Of course we at the Junkyard knew this all along, but the Dreamcast is something of a work of art. Who needs the Perfect Man with his six arms, the Mona Lisa with her smile and some modern twat's untidy desk when you can have monkey's with maracas, pink haired ladies with long legs and fishing rod kung-fu? They say a picture can say a thousand words, so how about 60 pictures per second? The Da Vinci code? How about the Konami code?
Well, now it appears that people are finally starting to appreciate the master piece Sega has given us, with these two lumps of evidence I've discovered in the last two days.
EVIDENCE NUMBER ONE.
Yesterday, me Uni lot went on a trip up to Londo (Sorry, London) where we went to the Science Museum for the 'GAME ON' exhibit that is on there till February.
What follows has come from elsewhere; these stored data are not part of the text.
- Ga0.625Al0.375As/In0.25Ga0.75As0.1875P0.8125 heterojunction, (001) orientation, at the in-plane lattice constant of AlP: ML-HSE06 with spin–orbit coupling (remark: this method failed a lab check) conduction band offset ΔE_c (positive if lower in the first layer) 0.03 eV
- GaAs0.5625P0.4375/Zn0.0625Mg0.9375Te on GaAs(001): ML-HSE06 with spin–orbit coupling (remark: this method failed a lab check) conduction band offset ΔE_c (positive if lower in the first layer) 0.19 eV
- Ga0.4375In0.5625As/GaSb0.25As0.75 heterojunction, (001) orientation, at the in-plane lattice constant of InP: ML-HSE06 with spin–orbit coupling (remark: this method failed a lab check) conduction band offset ΔE_c (positive if lower in the first layer) 0.28 eV
- Ga0.625Al0.375As/Ga0.25Al0.75P heterojunction, (001) orientation, at the in-plane lattice constant of GaAs: ML-HSE06 with spin–orbit coupling (remark: this method failed a lab check) conduction band offset ΔE_c (positive if lower in the first layer) -0.52 eV
- Ga0.8125Al0.1875As/Al0.5In0.5P heterojunction, (001) orientation, at the in-plane lattice constant of AlAs0.6875P0.3125: ML-HSE06 with spin–orbit coupling (remark: this method failed a lab check) conduction band offset ΔE_c (positive if lower in the first layer) -0.07 eV
- In0.1875Al0.8125As/AlAs on AlAs0.25P0.75(001): ML-HSE06 with spin–orbit coupling (remark: this method failed a lab check) conduction band offset ΔE_c (positive if lower in the first layer) -0.02 eV
- AlSb/Al0.625Ga0.375P0.5Sb0.5 on Al0.25Ga0.75Sb(110): ML-HSE06 with spin–orbit coupling (remark: this method failed a lab check) conduction band offset ΔE_c (positive if lower in the first layer) -0.57 eV
- Zn0.4375Cd0.5625Se/Zn0.6875Cd0.3125Se on Zn0.4375Cd0.5625Se(001): ML-HSE06 with spin–orbit coupling (remark: this method failed a lab check) conduction band offset ΔE_c (positive if lower in the first layer) 0.18 eV
- In0.625Al0.0625Ga0.3125P/In0.25Al0.75As0.375P0.625 heterojunction, (001) orientation, at the in-plane lattice constant of InP: ML-HSE06 with spin–orbit coupling (remark: this method failed a lab check) conduction band offset ΔE_c (positive if lower in the first layer) 0.11 eV
- InSb0.1875P0.8125/GaAs heterojunction, (001) orientation, at the in-plane lattice constant of In0.9375Ga0.0625P: ML-HSE06 with spin–orbit coupling (remark: this method failed a lab check) conduction band offset ΔE_c (positive if lower in the first layer) 0.03 eV
- GaSb/GaSb0.9375As0.0625 heterojunction, (001) orientation, at the in-plane lattice constant of In0.125Ga0.875As: ML-HSE06 with spin–orbit coupling (remark: this method failed a lab check) conduction band offset ΔE_c (positive if lower in the first layer) -0.01 eV
- In0.1875Al0.375Ga0.4375P/AlP heterojunction, (001) orientation, at the in-plane lattice constant of GaAs: ML-HSE06 with spin–orbit coupling (remark: this method failed a lab check) conduction band offset ΔE_c (positive if lower in the first layer) -0.36 eV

Estimates, from a fitted model

Columns: ML-estimated total thermal conductivity [W/(cm K)]; ML-estimated Debye temperature Θ_D [K]; ML-estimated highest phonon frequency ω_max [cm⁻¹]
cubic Ho$_3$PO$_7$ (Fm$\bar{3}$m, no. 225) is 0.019 430 1015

I've posted more about this joyous, fantastic place at my personal Blog here, complete with dozens of photos, but here I want to point out that while the Dreamcast wasn't presented quite as well as it could have been (Samba De Amigo? Soul Calibur?) thy did have a few Dreamcast's set up for play. Just a cake walk from the projected Pong, you could play it's replacement Virtua Tennis 2, and there was also a Dreamcast running Bust-a-Move 4 further in. They also had a PS2 running the Dreamcast's swan song REZ, easily the strongest example of video games as an art form you can possibly get. Best of all, however, was that the Dreamcast was part of a long time line painting going across one of the walls by illustrator Jon Bugerman (No relation to the Burger King):
And the stuff surrounding the funny looking drawing of our favorite white box has more in common than you would first suspect: DDR was ported to the console in Japan, Half Life was on the Dreamcast at least in unreleased form, Metal Gear Solid was playable via one of the Bleem discs, and Cartman gave the console free adverting in an episode of South Park. Just ignore the mobile phone and X-Files thingys, they don't belong there.
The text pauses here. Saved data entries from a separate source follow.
Approximate values from a learned model for known or invented materials (not first-principles results):

C15 W2Zr(110) slab by ML-r2SCAN → surface energy σ 3.23 J/m²
SrSi4O9 [P-6c2] by ML-r2SCAN → optical dielectric constant 2.73
Al0.84Hf0.16O1.05N0.35 glass by ML-r2SCAN (remark: a learned potential made the glass) → static dielectric constant ε0 11.0
La0.61Si0.39O0.85N0.57 glass by ML-r2SCAN (remark: a learned potential made the glass) → predicted electronic band gap taking tail states into account 2.86 eV
K0.5Na0.5Nb0.75Sb0.25O3/AgNbxSb1−xO3 (x = 0.25) on SrSnO3(001) by an ML model of a dielectric-dependent hybrid + spin-orbit coupling (remark: this method failed a lab check) → CBO (AgNb0.25Sb0.75O3 − K0.5Na0.5Nb0.75Sb0.25O3) -0.59 eV
titanium(III) orthophosphate [Cm], 300 K by ML-r2SCAN+U → κL (isotopically pure) 10.9 W/(m·K)
Fe4ScBi5O15 [P1] by ML-HSE06 → predicted bandgap 3.37 eV
F-43m InSb(110) on R-3m RbTmO2(10-14) by ML-r2SCAN+rVV10 with HSE06 band edges (remark: 4f levels left out) → VBO (InSb − RbTmO2) 1.96 eV
Li4Mo3O7(O2)4·2H2O [P-1] by ML-r2SCAN → conduction-band effective mass 19.7 mₑ
RbCaHf2TiN5 [P2] by ML-r2SCAN → bulk modulus K 138 GPa
GaKSe2 [I4/mcm] by ML-r2SCAN+rVV10 → formation enthalpy -1.12 eV/atom
Zn(0001) on B-ended TiB2(0001) (aluminium diboride structure) by ML-r2SCAN+rVV10 (remark: this method failed a lab check) → work of separation 2.42 J/m²
Hf3Sc5As8 [R-3m], Hf_Sc–Sc_Hf double antisite, charge: 0 by ML-r2SCAN → formation energy of a close antisite pair 0.04 eV
ZnY2As2Se(20-23) slab [P63mc] by ML-r2SCAN → ionization potential (IP) 4.64 eV
Se64Ge27P9 glass by ML-r2SCAN with HSE06's shift (remark: a learned potential made the glass; this method failed a lab check) → predicted optical band gap (Tauc) 1.56 eV
Ge/AlxGa1−xSb (x = 0.4375) on Ge(110) by ML-HSE06 + spin-orbit coupling (remark: this method failed a lab check) → CBO (Al0.4375Ga0.5625Sb − Ge) -0.18 eV
Rb4SiAsS6(20-3) slab [P-1] by ML-r2SCAN → ionization potential (IP) 4.16 eV
PdRh2Zn3 [Cmmm] by ML-r2SCAN → plasma frequency 5.61 eV
Hg3Zr2TiO9 [F-43m] by ML-HSE06 → predicted bandgap 2.35 eV
Ni2Fe6Zn15Mn3Eu [Amm2] by ML-r2SCAN → plasma frequency 3.13 eV
ytterbium fluoride selenite [P21/c] by ML-r2SCAN → predicted bandgap 0.54 eV
CoMnP2 [Pmn21] by ML-r2SCAN → elastic shear modulus 117 GPa
AlFeMnO4 [Imma], 300 K by ML-r2SCAN+U → κL (isotopically pure) 15.6 W/(m·K)
PdK2O2 [Immm] by ML-r2SCAN+rVV10 → elastic shear modulus 27.1 GPa
C(0001) (P63/mmc)/AlInP2(100) (P-4m2) [zincblende (110)] interface by ML-r2SCAN+rVV10 with HSE06 band edges (remark: this method failed a lab check) → electron barrier height 0.94 eV
Mg2SnO4 [P42/ncm] by ML-r2SCAN → formation enthalpy -2.49 eV/atom
PdCoO2(0001) (R-3m)/Hf2N2S(0001) (P-3m1) junction by ML-r2SCAN+rVV10 (remark: this method failed a lab check) → work of separation 3.23 J/m²
Ni3Co42Fe2V28Ge5 [P21] by ML-r2SCAN → bulk modulus K 213 GPa
AlSr3F9 [Pnma], interstitial Al by ML-HSE06 (remark: further charges may be stable) → (0/-1) acceptor level above the valence band 7.80 eV
Pt3In in contact with GaSb(110) by ML-r2SCAN → γ_int -0.07 J/m²
Cu7Hf8LiGe8 [R3] by ML-HSE06 → predicted bandgap 0.00 eV
Pb3GaSc4Ba2 [P4mm] by ML-r2SCAN, quasi-harmonic to first order → mean linear thermal expansion coefficient at 300 K from r2SCAN 12.9 10⁻⁶/K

The Game On Exhibit is on till some time in February, so make sure you hop over to the Science Museum in Londo (Gah, did it again. Darn you Fokker/Falcon!) while you still can, it's well worth he six quid to get in, if only for he six player Saturn Bomberman.
EVIDENCE NUMBER TWO.
Next up, you have a personal art project by a clever soul who goes by the name of Lydia, that I found out about thanks to Kotaku. Now what could possibly be a better way of celebrating such a wonderful piece of machinery than this?
So what is it made of? Chocolate? WRONG. Believe it or not, this is actually made of Bronze. Yes, an actual size, SIX KILO Bronze re-creation of the controller. And what's more, the memory card and rumble pack are separate pieces too! If hat's how heavy a bronze controller would be, imagine what a bronze Arcade stick would be like! Hoo hoo! Check out the rest of the photos here, then imagine walking into a posh art museum and spotting this sitting on a stand.
So there you have it. Dreamcast? Art. Art? Dreamcast. Dreamart? Artcast? Monkey's with maracas.